**Excerpted text:**
┏━━

A company’s success depends heavily on loyal customers and high-performing employees. Retaining customers is less expensive than acquiring new ones, and they generate more profit through repeat purchases and referrals. According to Hubspot, it costs five times more to acquire new buyers than it does to retain current customers. And existing customers are 50% more likely to try new products, as well as spend 31% more than new customers.
In order to build stronger relationships with their client base, businesses use the Net Promoter Score to measure the quality of their transactions with customers. However, when they associate the NPS to compensation, employees start to focus more on the score rather than improving their work. NPS loses its impact on making business owners aware of what they need to improve in their services. How can companies win customer loyalty while keeping employees performing well?
Over two-thirds of the Fortune 1000 now use Net Promoter. And I think it’s probably approaching small and medium businesses and entrepreneurs, which is wonderful. The negative is so many people are misusing it and even abusing it that I wrote the book to help get the business movement back on track. We made it open source at the beginning so that people could adopt and experiment and innovate. And that has driven adoption, and the best practices are extraordinary and never could have been imagined.”
Create a customer-centric culture that drives loyalty and employee performance
Fred Reichheld created a metric Net Promoter Score which measures how well organizations generate relationships worthy of loyalty. NPS was designed to encourage excellence within the company and deliver customer satisfaction. When customers are satisfied, they come back for more and bring their friends. Taking it a step further, Fred suggests a winning strategy for increased revenue: loving your customers.
Step # 1: Prioritize Customer Feedback
Customer feedback is important to identify areas for improvement and gain a better understanding of your market. Businesses who invest resources and effort in making customer service hotlines accessible or creating open channels for evaluation earn their customer’s respect. Asking customers, “How can we get better?” In their own voice is a direct and simple way of market research. Customers can see that you care for them more if you acknowledge shortcomings rather than attempting to conceal them. Training employees to look at feedback objectively and make necessary changes earns them a higher Net Promoter Score.
Many people have gone down the path of linking Net Promoter Score, a survey-based score to frontline compensation, and they use it for accountability, which seems fine, but it’s really flawed because the instant you do this. It’s just a matter of time until your frontline employees start seeing this as it’s all about the score, and they stopped caring as much about learning from the feedback about how to better serve customers and innovate ways to solve customer problems.
Step # 2: Base Your Performance on Improved Lives Instead of Profit
Profit is what keeps a business in the game, but the number of lives it impacts is what keeps it alive. With increasing sophistication, consumers are voting with their wallets and choosing goods and services from companies that do good outside their business. Revenue follows when you realize that being a business owner is a unique opportunity to contribute to a better society.
Net promoter, I almost called it Net Lives Enriched originally because when you touch your life, you either enrich it or diminish it. And I think good people want to make lives better. So this net lives enriched got to the core.”
Step # 3: Establish a Safe Space for Employees’ Constructive Criticism
Allow team members to give transparent and constructive feedback. Employees are directly involved with the daily business operations, and the leadership can draw insights on how to improve the company from their honest observations. Making employees feel that the comments and suggestions they offer will not be used against them helps make them more genuine.

┗━━

**Task objective:**
Use the excerpted text to answer these short questions.
(a) According to Hubspot, how many times more does it cost to acquire new buyers than to retain current customers?
(b) Who created the Net Promoter Score metric?
(c) What is the title of Step # 3?

**Information supplied:**
┏━━

Computed values

Q: What does PET-MAD-S 1.6 (machine-learned potential) give for orthorhombic WNb (Cmmm)?
A: The volume is 16.9 Å³ per atom.

Q: What does DFT (PBEsol) give for orthorhombic CsCuO2 (Cmcm) (under biaxial strain of -1.5% in the (001) plane) (remark: doubtful)?
A: The static ε_r is 7.0.

Task: estimate the r2SCAN meta-GGA result for Na3VO4 (Pmn21).
Answer: total magnetic moment per atom 0.00 μB per atom

Task: estimate the DFT (PBE) result for tetragonal Sr2TiHfO6 (P4/mmm) (under an applied pressure of 4.5 GPa).
Answer: relative volume change -2.570 %

Task: estimate the Buckingham (force field) result for brookite TiO2 (Pbca) (strained +1.8% in shear between [010] and [001]).
Answer: ΔE vs. the undeformed cell 1.691 meV/atom and shear stress σ_s 2.843 GPa

Task: estimate the SevenNet-0 (machine-learned potential) result for monoclinic Sn2GeSi3N8 (Pm) (uniaxial [001] strain of -1.2%).
Answer: volume 12.7 Å³ per atom

Q: What does r2SCAN meta-GGA give for zinc-blende TiC (F-43m)?
A: The cell length a is 4.723 angstrom, the mass per unit volume is 3.776 g/cm³ and the ⟨d_NN⟩ is 2.045 angstrom.
Experiment gives TiC (Fm-3m) a density of 4.99 g/cm³.

Task: estimate the vdW-DF-C09 result for tetragonal ordered Ga0.125Al0.875N (P4/mmm) (remark: doubtful: it includes the strain energy of another functional's geometry).
Answer: formation enthalpy -1.50 eV atom⁻¹

Task: estimate the DFT (PBE) result for tetragonal ordered InP0.8As0.2 (I-4).
Answer: formation enthalpy -0.26 eV atom⁻¹

Q: What does DFT-LDA give for hexagonal B6N5P (P-6m2) (under an applied pressure of 8 GPa) (remark: doubtful: the gap is so narrow that the bands may be crossed or inverted)?
A: The calculated electronic band gap is 0.07 eV.

Task: estimate the DFT-LDA result for MoReSe3Te (P3m1) (at 1.5 GPa).
Answer: electronic density of states near the Fermi level (within about 0.2 eV) 0.597 states/eV per atom, spin polarization near the Fermi level 3.98 % and highest spin magnetic moment among all atomic sites 0.176 μB

Q: What does DFT (PBE) give for cubic Sc3TiN4 (Pm-3m) (under biaxial strain of +0.75% in the (110) plane)?
A: The mass per unit volume is 4.469 g/cm³, the ⟨d_NN⟩ is 2.226 angstrom, the distance from scandium to the closest atom in its first coordination shell is 2.226 angstrom, the maximum distance from Sc to its first-shell neighbors is 2.238 angstrom and the (110) out-of-plane strain is -0.346 %.

Task: estimate the MACE-MPA-0 (machine-learned potential) result for hexagonal MoAg (P-6m2).
Answer: volume 16.5 Å³ per atom

Task: estimate the PET-OMat-S (machine-learned potential) result for PdSn4 (Ccce) (-0.75% biaxial strain in the (100) plane).
Answer: ΔE vs. the undeformed cell 0.892 meV/atom and ⟨σ_∥⟩ (tension positive) -0.716 GPa

Task: estimate the DFT (PBEsol) result for trigonal CrVAsP (P3m1) (under an applied pressure of 1.5 GPa).
Answer: electronic density of states near the Fermi level (within about 0.2 eV) 0.537 states/eV per atom and average Fermi velocity 2.873 10⁵ m/s

Q: What does DFT (PBE) give for rhombohedral Fe4CuNi2 (R-3m)?
A: The formation enthalpy is 0.10 eV atom⁻¹.

Task: estimate the DFT (PBE) result for GeSiO4 (Cc) (remark: doubtful).
Answer: unit cell dimension b 10.45 angstrom and ⟨d_NN⟩ 1.671 angstrom

Task: estimate the PET-MAD-S 1.6 (machine-learned potential) result for orthorhombic CsCdClI2 (Pmmm) (under biaxial strain of -0.5% in the (010) plane).
Answer: volume 37.1 Å³ per atom

Q: What does DFT (PBEsol) give for hexagonal CuCd4As3 (P-6m2)?
A: The volume is 21.1 Å³ per atom.

Q: What does optB86b-vdW give for Pb (Im-3m)?
A: The electronic density of states near the Fermi level (within about 0.2 eV) is 0.584 states/eV per atom, the average Fermi velocity is 13.24 10⁵ m/s, the Drude ħω_p (rms average over x, y and z) is 9.550 eV and the direction-averaged resistivity scaling figure of merit (ρ_0λ) is 7.597 10⁻¹⁶ Ω m².
In experiments on Pb (Fm-3m), the plasma energy is 7.36 eV (from a Drude fit to permittivity).

Task: estimate the r2SCAN meta-GGA result for tetragonal ordered CdSe0.25Te0.75 (P-4m2).
Answer: volume 33.6 Å³ per atom

Q: What does PBE0@PBE give for tetragonal K4SrSe2F2 (P4/mmm) (uniaxial [001] strain of -1.2%)?
A: The calculated minimum vertical band gap is 2.917 eV.

Task: estimate the DFT (PBE) result for pyrochlore KOs2O6.
Answer: calculated electronic band gap 0.00 eV
In the lab, it shows a band gap of 0 eV (a metal, no gap).

Q: What does r2SCANh give for hexagonal RbLiS (P6_3/mmc) (keeping the KLiS lattice)?
A: The calculated minimum vertical band gap is 4.277 eV.

Q: What does DFT (PBE) give for ZnO (F-43m)?
A: The cell length a is 4.613 angstrom, the mass per unit volume is 5.508 g/cm³, the ⟨d_NN⟩ is 1.997 angstrom, the distance from oxygen to the closest atom in its first coordination shell is 1.997 angstrom and the maximum distance from O to its first-shell neighbors is 1.997 angstrom.
When it is measured, a = 4.463 Å (zinc blende). When ZnO (phase not stated) is measured, the density is 5.68 g/cm³ (single crystal, hexagonal, class 6mm).

Q: What does LDA (VWN) give for NiSbTe4 (P2/m) (-1.6% biaxial strain in the (010) plane)?
A: The electronic density of states near the Fermi level (within about 0.2 eV) is 0.596 states/eV per atom.

Q: What does PET-OMat-S (machine-learned potential) give for Ba3SrBi2 (Immm) (+0.75% biaxial strain in the (010) plane)?
A: The ΔE vs. the undeformed cell is 0.704 meV/atom and the ⟨σ_∥⟩ (tension positive) is 0.326 GPa.

Task: estimate the DFT (PBE) result for orthorhombic KNbO3 (Amm2) (Pm before optimization).
Answer: calculated electronic band gap 2.00 eV

Q: What does PET-MAD-S 1.6+D3(BJ) (machine-learned potential) give for monoclinic W3MoS4Se4 (Pm) (uniaxial [010] strain of -1.5%)?
A: The volume is 19.2 Å³ per atom.

Task: estimate the PET-OMat-S (machine-learned potential) result for tetragonal WNi (P4/mmm).
Answer: K_0 242 GPa

Task: estimate the r2SCAN meta-GGA result for a free-standing 2D crystal of MoSSe (remark: doubtful).
Answer: ionisation energy 6.22 eV

Q: What does SevenNet-l3i5 (machine-learned potential) give for SnSi5C6 (P3m1) (+1.5% uniaxial strain along [11-20])?
A: The ΔE vs. the undeformed cell is 2.415 meV/atom and the σ_uniaxial (tensile > 0) is 4.535 GPa.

┗━━

**Response:**
(a) Five times more.
(b) Fred Reichheld.
(c) Establish a Safe Space for Employees’ Constructive Criticism.